The inevitability of the aftermath of the disaster continues to unfold. For everything felt and said, for every good intention against the odds, for every hope and aspiration we begin now to fully appreciate the conflict that walked hand in hand with the miners entering the mine each day, the bosses need to drive them underground to extract the black gold at the least cost, for the biggest profit. Men needing work, bosses needing profit to pay their investors. The Pike River Mine may be the last we see where a natural risk or danger is not only accepted but becomes an acceptable 'partner,' an errant 'friend' lulling death into the bowels of the underground.
When Peter Whitten spoke of 'his' mine, I wonder if he understood that the miners saw it as a dangerous beast of which they must reluctantly entertain to feed their families. And so as that conflict became above ground while the men lay dead beneath, many of their families and loved ones listened in hope to what Peter had to say. But who is Peter? Was he not part of the conflict that saw men needing to go underground in dangerous conditions, are we to suppose that he first of all wasn't a company man driven hard by his employers to return a profit at the least cost but was instead some kind of benefactor for good? Should anyone have really been entitled to believe that the mine owners would not cut their financial risk at first opportunity, cut off the money and call in the receivers absolving themselves of any further responsibility or that Peter Whitten wasn't always aware of that role, and his part to play in it, however reluctantly, should there have been a disaster?

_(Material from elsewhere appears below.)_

{"film": "amorphous In–Ga–Zn oxide (In:Ga:Zn = 2:1:2)", "defect": "a proton", "series": "Protons in whole cells of amorphous In–Ga–Zn oxides, from film to film", "method": "Plane-wave PAW DFT in our DFT code, at the one k-point (¼, ¼, ¼) and at the film's own fixed lattice. r²SCAN found the structures, with the middle of a smooth cutoff at 330 eV in the searches and then at 540 eV. HSE06, DD-PBE0 and HISS are single points at those structures, at 510 eV. DD-PBE0 has 1/ε∞ = 0.265 of exact exchange, by the film's calculated ε∞, and HISS is a double range-separated hybrid. An even number of electrons was relaxed without spin, and then tested for a lower magnetic state in r²SCAN, but not in the hybrids. \"HSE06, relaxed\" has each structure converged again in HSE06. The search alone was at the k-point (½, ½, ½). A site is named by the metals about its O in the perfect film. The proton was relaxed from three starts on every O, and from more on the lower ones, with no anneal of the film. The hydride was relaxed in holes throughout the cell, and again about the lowest. A minimum or a hop wasn't kept if its atoms that move over 0.5 Å are 20 or more, and form a chain across the cell, and so join their own images. A glass can relax for good when it's disturbed. So at low or limiting minima the defect was undone and the film relaxed, and any gain of over 0.05 eV was added back there, and at each minimum that is nearer to that film than to the first. That test can miss a gain, so a low site may still owe some of its depth to one. It can also find a gain that a form hadn't taken, which puts that form too high. At −1, H was also searched throughout the cell as a hydroxyl beside two electrons that metals trap, mostly by drawing two metals together as the O between them made way. That search was at (¼, ¼, ¼), and passed over any form whose undoing left the glass itself lower. Each such form has its own correction for images. It had no hops, so how fast it arises is unknown. The table's energies are r²SCAN single points at 540 eV on the search's structures. An O's lowest minimum may also be one that the search for hops came upon, and the low sites were searched hardest. The cell's lowest were relaxed again at 540 eV. A formation energy has the Fermi level at the same method's conduction edge, with the atoms at rest, counts O from ½O₂ and H from ½H₂, and has Kumagai and Oba's correction for a charge's images, as the mean over the cell's converged structures at that charge. The level is the Fermi level at which the lowest forms that were found at the two charges tie, wherever they lie in the cell. It's counted from that edge, so one in the gap is negative. Lengths, charges and harmonic wavenumbers are r²SCAN's. In, Ga and Zn count as bonded to O within 2.65, 2.35 and 2.5 Å, and to H within 2.45, 2.2 and 2.25. A bond to O is broken or made if it passes that by 0.15 Å on both sides.", "film's_making": "The film is modelled by 7 cubic, periodic and stoichiometric cells of 161 atoms, with no surface and no hydrogen of their own. A learned potential cooled each from a melt, at 10 K/ps from 1,900 to 700 K, at no pressure. 1 more of this film's cells was dropped for beginning to crystallise. r²SCAN relaxed the cells to zero pressure, though a cube keeps a shear stress of about 1 GPa, and aged them: it put a vacancy (neutral, and +2) or a proton at each O, or a hydride beside each metal atom, relaxed, undid that and relaxed again, and kept any form that was over 0.04 eV lower with no O–O or metal–metal bond. A wider search can still find lower ones. A sputtered or ALD film isn't made so, and its structure may differ.", "known_errors": "In six cells of different compositions, r²SCAN's search for the proton went on with more starts at every O and about 70% more hops, which lowered the lowest site in one, by 0.06 eV. An anneal by a learned potential, of 32 ps at up to 900 K, then led to a deeper site in two, by 0.12 and 0.18 eV (9 and 15% of the long-range barrier), or in all six, by up to 0.5, if changes that span the cell count. Searches at about four single sites a cell found an H⁻ under the whole cell's in 17 of 156 cells, by 0.05 to 0.32 eV (up to about 25% of r²SCAN's gap). None of those cells was of lowered density. The remaining tests were of defects at single sites in such films. Forms in five compositions were relaxed again in cells eight times as large, in r²SCAN at the lower cutoff and with no new search. Some bare vacancies then gave their electrons to the band, and fell by 0.4 to 1.5 eV (30% of r²SCAN's gap or more), so the small cell can hold forms that a film wouldn't. They were all three neutral ones whose filled level lay within 0.3 eV of the conduction edge, three of 13 from there to 0.7, and seven of eight at +1 within 0.6, but none of 14 deeper forms. With electrons kept at the defect, 39 levels moved by 0.05 eV (root mean square; 4% of that gap), and 81 formation energies by 0.06, but 20 others, in which more than five atoms move over 0.5 Å, by 0.18 (15%). At the same structures, 16 r²SCAN levels differed in VASP by 0.04 eV, and 40 formation energies by 0.07 (root mean squares; 3 and 5% of the gap). From each method's conduction edge, 29 levels lay on average 0.57 eV higher in r²SCAN than in the RPA with G₀W₀'s edge, and 0.40 higher in HSE06 (19 and 14% of G₀W₀'s gap). DD-PBE0's and HISS's differed from the RPA's by 2 and 5% of it (root mean squares), though their gaps are 17% wider. Those tests were made before the hydroxyl was searched at −1. With about twice the starts its energy stayed within 0.05 eV at 17 of 24 sites, fell at six, by up to 0.3 eV (about 25% of r²SCAN's gap), and rose at one, by 0.4. But at 27 of the 101 sites whose sphere held one of the lowest forms of a search of the whole cell, that lay under the site's own, by a median of 0.4 eV and up to 1.2, and in 20 of 147 cells a site's lay under the whole cell's, by up to 0.5. Where both searches were made, each takes a lower one among the other's few fully converged forms, but others may be missed by as much. In cells eight times as large, 20 forms with two electrons trapped beside one H were relaxed again too. Five of the nine whose filled level lay over r²SCAN's conduction edge or within 0.3 eV of it gave them to the band, but none of 11 deeper ones. With their electrons kept, their levels moved by 0.05 eV (root mean square; 3% of r²SCAN's gap). With the hydroxyl, 13 r²SCAN levels differed in VASP by 0.02 eV (2% of the gap), and 11 lay on average 0.57 eV over the RPA's, HSE06's 0.36 over, DD-PBE0's 0.04 under and HISS's 0.06 over (19, 12, 1 and 2% of G₀W₀'s gap). The correction for images puts its whole charge at the H, which by a model of two point charges lowers its level by about 0.02 eV.", "lab_check": "We found no measured thermodynamic level or formation energy of this defect in an amorphous film, so those and their trends with composition are unchecked. r²SCAN and HSE06 make H a shallow donor in crystalline ZnO, In₂O₃ and β-Ga₂O₃, as H or muonium is observed to be, while DD-PBE0 and HISS put its (+1/−1) level 0.3 eV under β-Ga₂O₃'s conduction edge. In dense amorphous InGaZnO₄ each method makes the lowest H⁺ stabler than the lowest H⁻ up to the conduction edge, in all eight cells, and in HSE06 no neutral atom was stable at any of 58 sites, as measured carriers and muons imply. A hydroxyl beside two trapped electrons, which was searched after that check, is stabler than the cell's lowest H⁺ at the edge in one of them in DD-PBE0 and HISS, and in none in r²SCAN or HSE06. With no bar set, H⁻'s filled level there (at the 50 or so sites where it stood out from the valence band) was on average 27% shallower in HSE06 than a measured state that grows with H but may be OH's, and 3 to 6% deeper in HISS and DD-PBE0. Five of hydrogen's harmonic wavenumbers in crystalline ZnO and In₂O₃ were 5.3% from measured ones in r²SCAN (root mean square, with the stretches' anharmonicity taken out), which just misses our bar of 5%. HSE06's gap of amorphous InGaZnO₄ is 21% under measured ones, and DD-PBE0's and HISS's are 8 to 9% over.", "cell": {"name": "cell 1", "atoms": "In28 Ga14 Zn28 O91", "side_Å": 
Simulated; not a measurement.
{"formula": "C15H14BrNO", "space_group": "P-1", "property": "orbital make-up of the electronic states", "method": {"name": "r²SCAN+rVV10, with Löwdin's projections of the states", "program": "our DFT code", "known_error": "In our tests on 61 crystals, our DFT code and VASP agreed within 0.05 eV on a centre and 1 point on a share nine times in ten, but another choice of orbitals often changes a share by 10 to 60% of itself, and typically moves a centre by 0.1 eV, or by 0.3 for an early metal's d and 0.7 for a metal's p."}, "notes": ["Our DFT code projects the states on free atoms' orbitals, made orthogonal by Löwdin's method, and our own script averages over energy, so counts and shares are approximate.", "A shell's centre is the mean energy of the middle 80% of its filled states, over all its element's atoms, and its marks are the means around their 10% and 90% points. Its count includes its share of the bonds, so a formally empty shell has one too.", "What a shell has below the lowest energy that is counted, as in the 2s bands of N, O and F, is left out, so its count can be short.", "Energies are from the valence-band top, and states are counted down to −12 eV. A shell may have gaps between its marks, so its centre is a mean and needn't be a level. Weight in a distant band can pull a mark far out, and the centre too.", "The shares of the highest filled and the lowest empty state are means over any states that are degenerate with them. Those within 0.3 eV can differ, since a flatter band nearby can outweigh that state.", "The rest of the states lies in shells that aren't named, such as most elements' outer s, or in no orbital, as between the atoms.", "These states are calculated without spin–orbit coupling, which would split Br 4p.", "The remaining notes are on the crystal's structure and ground state.", "In a crystal of molecules, the gap in r²SCAN+rVV10 was typically 35 to 45% narrower than by G₀W₀ in our tests."], "structure": {"cell": {"a": 6.239, "b": 10.245, "c": 10.631, "alpha": 66.91, "beta": 78.52, "gamma": 86.19}, "sites": [["C", "2i", 0.032, 0.1117, 0.3114], ["C", "2i", 0.0316, -0.0104, 0.1592], ["C", "2i", 0.07, 0.9822, 0.7251], ["C", "2i", 0.2307, 0.1762, 0.2329], ["C", "2i", 0.1974, 0.4588, 0.3533], ["C", "2i", 0.2189, 0.2974, 0.6025], ["C", "2i", 0.2306, 0.0539, 0.0808], ["C", "2i", 0.289, 0.0484, 0.6413], ["C", "2i", 0.3311, 0.1474, 0.1174], ["C", "2i", 0.2964, 0.5261, 0.2146], ["C", "2i", 0.319, 0.3719, 0.4507], ["C", "2i", 0.363, 0.5837, 0.7348], ["C", "2i", 0.4342, 0.7947, 0.3588], ["C", "2i", 0.4592, 0.6496, 0.5945], ["C", "2i", 0.4838, 0.4941, 0.8304], ["H", "2i", 0.0446, 0.0849, 0.868], ["H", "2i", 0.024, 0.4701, 0.387], ["H", "2i", 0.0458, 0.865, 0.599], ["H", "2i", 0.0482, 0.2686, 0.6149], ["H", "2i", 0.2209, 0.3671, 0.6584], ["H", "2i", 0.1928, 0.6037, 0.7684], ["H", "2i", 0.3088, 0.2482, 0.2625], ["H", "2i", 0.3079, 0.03, -0.0085], ["H", "2i", 0.2912, 0.0747, 0.53], ["H", "2i", 0.3381, 0.8877, 0.3136], ["H", "2i", 0.4064, 0.4424, 0.9386], ["H", "2i", 0.4173, 0.9699, 0.6703], ["H", "2i", 0.4133, 0.7134, 0.3193], ["H", "2i", 0.4882, 0.1955, 0.0582], ["O", "2i", 0.332, 0.737, 0.5075], ["N", "2i", 0.3416, 0.1705, 0.6682], ["Br", "2i", 0.1263, 0.6447, 0.0831]], "relaxed_in": "r²SCAN+rVV10", "starting_structure": "a measured one from the Crystallography Open Database"}, "values": {"filled_shells": {"C 2p": {"electrons_per_atom": 2.8, "centre_eV": -4.91, "lower_mark_eV": -9.2, "upper_mark_eV": -1.1}, "H 1s": {"electrons_per_atom": 0.7, "centre_eV": -5.62, "lower_mark_eV": -9.5, "upper_mark_eV": -2.7}, "O 2p": {"electrons_per_atom": 4.4, "centre_eV": -4.6, "lower_mark_eV": -9.0, "upper_mark_eV": -0.6}, "N 2p": {"electrons_per_atom": 3.3, "centre_eV": -3.67, "lower_mark_eV": -8.4, "upper_mark_eV": -0.3}, "Br 4p": {"electrons_per_atom": 5.0, "centre_eV": -2.56, "lower_mark_eV": -5.5, "upper_mark_eV": -1.2}}, "shares_within_0.3_eV_of_the_valence_band_top_percent": {"C 2p": 52, "O 2p": 19, "Br 4p": 13, "N 2p": 10, "H 1s": 4, "the rest": 2}, "shares_within_0.3_eV_of_the_conduction_band_bottom_percent": {"C 2p": 85, "H 1s": 4, "Br 4p": 1, "the rest": 9}, "shares_of_the_highest_filled_state_percent": {"C 2p": 59, "O 2p": 21, "Br 4p": 16, "H 1s": 2, "N 2p": 1, "the rest": 1}, "shares_of_the_lowest_empty_state_percent": {"C 2p": 81, "H 1s": 7, "Br 4p": 3, "the rest": 9}}, "ground_state": {"method": "r²SCAN+rVV10", "program": "our DFT code", "energy_above_hull_meV_per_atom": 234, "magnetic_order": "none"}, "notes_on_the_results": {"notes": ["The remaining notes are on the crystal's structure and ground state.", "Its volume ends 8% smaller than in the measured structure from which it began. The calculation leaves out thermal and zero-point expansion."]}, "run_times": {"this_property": ["Our DFT code, r²SCAN+rVV10 single point with density of states (64 atoms, 36 k-points, 324-point k-mesh for the density of states): 3.0 min on 16 vCPUs (Intel Xeon)."]}}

Time will tell perhaps of why the mine exploded and what might have been done to avoid it, there may even be criminal culpability, but most likely there will be findings of 'unlikely events,' 'misguided or questionable safety decisions,' or 'preferred safety checks and rescue mobilisation' and 'recommendations for the future' but the owners, unless it can be proven there was criminal culpability, will have walked away, possibly ready to regroup under a different banner and sign if an opportunity presented itself again at Pike River. And still, after all of that, will be the shock and sense of loss for those working men gone underground to build better lives for their loved ones and families and the risk they took. What we may all yet realise that all that mattered was money finally, and now the aftermath is upon the coast it is money and costs that will be fought as strongly or more strongly against than any fire in the mine.